Have you ever been misunderstood? Have you ever been misrepresented? Has anyone ever taken your words and motives and twisted them around and used them against you? If you live long enough in this world you will face that kind of a personal attack.
I can remember instances when people have “ quoted “ me back to myself -- or I should say misquoted -- accusing me of saying things I never said and using what they thought they heard to attack me personally. It’s frustrating, but it has been a good lesson to me. It serves to remind me that God’s servants will be attacked. It affirms my chosen method of preaching from a manuscript that I might be careful about my wording and also have a record of what I actually said.
The earthly ministry of the Lord Jesus was surrounded by constant controversy. Nearly everyone He met misunderstood Him and what He came to this world to do. Many leaders and church “ authorities “ were guilty of misrepresenting His words and His works. The things He did and said in love were used to attack Him in hate!
Anyone here like being criticized?
How do you respond to criticism?
Does being criticized bring you down or fire you up? Do you want to go into hiding or hit back and hit back hard at your critics? Learning how to respond to criticism is a lifetime journey. That’s because critics will be accompanying you from cradle to grave! If you want to “avoid criticism,” said Elbert Hubbard, “do nothing, say nothing, and be nothing.”
Since this is a big election year there is no shortage of negative, critical remarks flying around the airwaves. Of course all politicians virtuously claim they hate “negative” ads. And, of course, every candidate uses them. The justification for both sides is “Negative ads work.” Surveys allegedly show that those nasty, negative, often highly personal attacks are the most effective way of swaying public opinion. Negativity, bad-mouthing, accusatory honking profoundly changes the way we think and the way we act.
In a Charlie Brown cartoon, little brother Linus, looking very forlorn, asks big sister Lucy, “Why are you always so anxious to criticize me?” Lucy, looking very self-righteous, replies, “I just think I have a knack for seeing other people’s faults.” Linus turns indignant. “What about your own faults?” he asks. “I have a knack for overlooking them,” says Lucy.
So how do you respond when you are criticized? In his workshop on self-esteem and peak performance Jack Canfield does an effective demonstration on dealing with criticism. He approaches one of the participants and says to her, “You hair is green.” Then he asks her if that bothers her, and she says, “No.”
“Why not?” Canfield asks.
“Because I know it’s not true,” the woman answers.

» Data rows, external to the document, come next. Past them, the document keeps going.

Computed values

ZrS2 (R-3m) was studied in r²SCAN+rVV10, where its volume equals 23.1 Å³ per atom.

Zr2WSiGe (P2/m) (superlattice with 4/4 periodicity) was studied in PET-MAD-S 1.6 (machine-learned potential), where its volume equals 17.3 Å³ per atom.

rock-salt ScN was studied in revTPSS, where its volume equals 11.5 Å³ per atom. Measurements on it find a volume of 10.94 Å³/atom (diffraction).

Within HSE06, Cs2HfF4Br2 (C2/m) (remark: doubtful: it relaxed to a cell whose proportions differ from the given one's by over 8%) is found to have a volume of 30.1 Å³ per atom.

Within PBEsol, Cr2Mn3In (P4/mmm) is found to have a volume of 12.2 Å³ per atom.

Cd3Hg3S4Se2 (P1) (superlattice with 1/1 periodicity) was studied in r²SCAN+rVV10, where its volume equals 26.5 Å³ per atom.

Within r2SCAN, AgInSeS (Pm) (superlattice with 1/1 periodicity) is found to have a volume of 26.5 Å³ per atom.

NiAs-type SnCu was studied in HSE06, where its volume equals 18.9 Å³ per atom. When SnCu (P63/mmc) is measured, the volume is 19.33 Å³/atom (diffraction).

Within SevenNet-l3i5 (machine-learned potential), cubic perovskite SrSiO3 is found to have a volume of 10.1 Å³ per atom. As measured, SrSiO3 (C2/c) has a volume of 14.92 Å³/atom (293 K, diffraction).

Hf2FeIr (Fm-3m) was studied in LDA, where its volume equals 15.7 Å³ per atom.

Ir2Co3Ni3 (Pmn21) (2 + 2 superlattice) was studied in PBEsol, where its volume equals 11.5 Å³ per atom.

Within rMS-RPBEl, rock-salt ZrC is found to have a volume of 13.1 Å³ per atom. As measured, it has a volume of 12.98 Å³/atom (298 K, diffraction).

{"compound": "solid Sc(iPr-guan)3", "system": "crystalline molecular solid, P1̄ symmetry, primitive-cell Z = 2", "method": "rev-vdW-DF2", "calculated density [g/cm³]": 1.112, "lowest optical phonon frequency at Γ [cm-1]": 30}
{"compound": "cubic Mo", "space_group": "No. 229", "system": "silicon atoms randomly occupying molybdenum lattice sites, defect-to-lattice-site ratio 6.0:100", "method": "DFT (PBEsol)", "crystal density [g/cm³]": 10.2, "volumetric strain with respect to the ideal crystal with an equal number of sites (error bar of at least 0.5 percentage points) [%]": -1.2}
{"compound": "amorphous phase of TiAl", "system": "melted and then quenched", "method": "DFT (PBEsol)", "remark": "a learned potential made the glass", "volumetric mass density [g/cm³]": 3.79, "volume change from the P4/mmm crystal with as many atoms (uncertain by 0.5 points or more) [%]": 4}
{"compound": "Ti-doped m-HfO₂ (P21/c), 6.25 cat% Ti", "system": "0% biaxial strain relative to the polar phase's (111) plane, lowest-energy orientation for this phase, one Hf₃₀Ti₂O₆₄ SQS cell", "method": "r2SCAN+rVV10", "remark": "the monoclinic phase is strongly distorted", "crystal density [g/cm³]": 9.702, "effective IR-active phonon frequency [cm-1]": 278}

First-principles data

crystal & space group & case & method & remark & result & measured \\
\hline
Co5Pd(10-10) surface & P-3m1 & 8.8 Å slab & r2SCAN & - & WF 4.62 eV & - \\
SrPdAl3 & I4mm & (100) surface, 13.0 Å film & PBEsol & - & surface energy per unit area 1.14 J m⁻² & - \\
tungsten dioxide & Pbcn & - & SCAN & - & calculated energy gap 0.00 eV & - \\
SrPt2ZnGe & I-4m2 & (100) surface, 10.8 Å film & HSE06 & - & near-Fermi-level density of states (DOS, window half-width ≈ 0.2 eV) 0.365 states/eV per atom & - \\
VTi3C3N & R3m & neutral C-on-N antisite, 32-site supercell, all Δμ = 0 relative to the elemental phases & PET-OMat-S (machine-learned potential) & - & defect formation energy 1.84 eV & - \\
CaF2 & Fm-3m & (311) surface, 4.9 Å film & SG4 & - & ionization potential 6.44 eV & CaF2 (Fm-3m): ionisation energy 11.96 eV (printed as work function, counted from valence band top) \\
ordered InP0.5As0.5(11-20) surface & P-6m2 & 9.7 Å slab & MS-B86bl & - & WF 5.00 eV & - \\
V3Mo(001) surface & Cmcm & 6.4 Å slab & r2SCAN & - & ⟨dNN⟩ 2.566 Å; slab thickness d between the centres of the outermost atoms 4.301 Å; shortest interatomic distance d_min 2.554 Å & - \\
Cs3Ag2Cl3Br2(100) surface & I4/mmm & 5.1 Å slab & BEEF-vdW & doubtful: it includes the strain energy of another functional's geometry & surface energy per unit area 0.15 J m⁻² & - \\
Ag4Cu3Al & R3m & (11-20) surface, 7.0 Å film & SG4 & doubtful: it includes the strain energy of another functional's geometry & surface energy per unit area 1.26 J m⁻² & - \\
Na2CdSiSe4 & I-4 & - & PBEsol & - & wavenumber of the lowest-lying optical phonon at the Brillouin zone centre (negative if imaginary) 38.06 cm^-1 & - \\
hexagonal InGaO3 & P63/mmc & Pd substituting for In, 1 in 8 & r2SCAN & - & total spin magnetic moment of the cell 1 μ_B; maximum site-projected spin moment 0.613 μ_B & - \\
Y4SiGeTe2 & P2/m & As substitutional on Te (site 1 of 2), 1 out of 8 & HSE06 & - & ΔE_sub 0.85 eV & - \\
MnNiSn(11-20) surface & P63/mmc & 8.6 Å slab & r2SCAN & - & magnetic moment per atom 1.42 Bohr magnetons per atom & - \\
Ba3AuGa & Fmmm & neutral vacancy on the Ga sublattice, 30 atoms per supercell & PBEsol & - & near-Fermi-level density of states (DOS, window half-width ≈ 0.4 eV) 0.888 states/eV per atom & - \\
UWB4 & Cmmm & Zr substitutional on U, 1 out of 4 & PBEsol & doubtful & total spin magnetic moment of the cell 0.938 μ_B & - \\
Ge3C2 & Imm2 & - & r2SCAN & - & atomic volume 13.7 Å^3/atom & - \\
Cd3Zn2SeTe4 & Imm2 & - & HISS & - & electron effective mass m* 0.12 m₀ & - \\
Sc2Co2Zn(100) surface & Immm & 11.8 Å slab & rev-vdW-DF2 & - & WF 3.99 eV & - \\
Nb2MoZn(110) surface & P4/mmm & 4.6 Å slab & optB86b-vdW & - & WF 4.79 eV & - \\
La2Pd2SiAs & P-6m2 & - & r2SCAN & - & atomic volume 22.6 Å^3/atom & - \\
β-LiPb & Pm-3m & neutral Pb-on-Li antisite, 32 atoms per supercell & r²SCAN+rVV10 & - & near-Fermi-level density of states (DOS, window half-width ≈ 0.4 eV) 0.317 states/eV per atom & - \\
CoPd & - & (10-10) slab, slab thickness ca. 9 Å, Miller indices {211} in the underlying cubic lattice, Pt substitution at the outermost Pd positions & TM & - & magnetic moment per atom 1.07 Bohr magnetons per atom & - \\
InNiGe & F-43m & neutral vacancy on the In sublattice, 24-site supercell, all Δμ = 0 relative to the elemental phases & PBEsol & doubtful & defect formation energy 1.88 eV & - \\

Calculated properties

We ran HSE06 on tetragonal Pb₂Hg₂ZnSe₅ (I4̄m2) and found that its calculated smallest valence-to-conduction band gap at the same k-point is 1.219 eV.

When you are on the receiving end of criticism, the first question to ask yourself is this: “Is this true?” If you find that the criticism is based in reality and it hurts, then the appropriate response is to figure out what you need to do to change things. If you discover that the criticism is no more based in reality than if someone were to accuse you of having green hair, then there is no pain.
When Jesus’ family said “He’s out of his mind,” he knew that wasn’t true. When the teachers of the law who came from Jerusalem said, He is possessed by Beelzebul!” and “By the prince of demons he is driving out demons,” Jesus knew that wasn’t true.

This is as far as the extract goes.